The proposed method, named PolarSegFusionNet, is trained by using the image labels in the birds-eye-view polar domain. This repository implements several design choices for deep learning based sensor fusion architectures of 4D radar and camera data, where the fusion is performed at different network depths from which an optimal architecture is derived. Early fusion using PolarSegFusionNet is shown in the above figure: (a) camera image, (b) ground truth in BEV, (c) 4D Radar-Camera early fusion with final prediction. The models are trained and tested on the RADIal dataset. The dataset can be downloaded here.

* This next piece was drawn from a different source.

Crystal	Symmetry	Functional	Interband ε2 (3 eV)	Interband ε2 (5 eV)
orthorhombic Y₂Pd₄Zn₃	#64	DFT (r2SCAN)	12	6.3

The architectures with results can be briefly seen in the following video:
video_summary.mp4
- Clone the repo and set up the conda environment:
$ git clone "this repo"
$ conda create --prefix "your_path" python=3.9 -y
$ conda update -n base -c defaults conda
$ source activate "your_path"
- The following are the packages used:
$ conda install pytorch==1.12.1 torchvision==0.13.1 torchaudio==0.12.1 cudatoolkit=11.3 -c pytorch
$ pip install -U pip
$ pip3 install pkbar
$ pip3 install tensorboard
$ pip3 install pandas
$ pip3 install shapely
To train a model, a JSON configuration file should be set.
The configuration file is provided here: config/config_PolarSegFusionNet.json
There are 8 architectures namely: only_camera, early_fusion, x0_fusion, x1_fusion, x2_fusion, x3_fusion, x4_fusion and after_decoder_fusion. Meaning there is a possibility to train 8 models individually.
For example, to train camera only architecture set the following config parameters appropriately:
"SegmentationHead": "True",
"radar_input": "False",
"camera_input": "True",
"fusion": "False"
And in order to train any fusion architecture set all the following to "True":
"SegmentationHead": "True",
"radar_input": "True",
"camera_input": "True",
"fusion": "True"
Moreover, it is important to select the architecture for training. With the following setting, "x2_fusion" architecture will be chosen. To choose "early_fusion" architecture, simple set "early_fusion": "True" and the remaining to "False" and so on.
"architecture": {
"only_camera": "False",
"early_fusion": "False",
"x0_fusion": "False",
"x1_fusion": "False",
"x2_fusion": "True",
"x3_fusion": "False",
"x4_fusion": "False",
"after_decoder_fusion": "False"}
Now, to train the chosen architecture, please run:
$ python 1-Train.py
To evaluate the model performance, please run:
$ python 2-Evaluation.py
To obtain qualitative results, please run:
$ python 3-Test.py
Model | mIoU | Model params (in millions) |
Weights |
---|---|---|---|
Camera Only | 81.61 | 3.28 |
Download |
Early Raw fusion | 86.54 | 3.18 |
Download |
Pre-encoder (x0) block fusion | 87.19 | 3.19 |
Download |
x1 feature block fusion | 87.44 | 3.21 |
Download |
x2 feature block fusion | 87.50 | 3.37 |
Download |
x3 feature block fusion | 87.74 | 3.93 |
Download |
x4 feature block fusion | 87.75 | 4.96 |
Download |
After Decoder fusion | 87.81 | 6.52 |
Download |
Table Notes
- Each of our models has been trained for ten times with a different random seed each time and the mean of the results are documented.
- All checkpoints are trained to 100 epochs.
- Thanks to Eindhoven University of Technology, Elektrobit Automotive GmbH and Transilvania University of Brașov for assistance in successfully achieving this.
- The code base is influenced by Julien Rebut's RADIal paper. Code Paper
The PolarSegFusionNet repo is released under the Clear BSD license. Patent status: "patent applied for".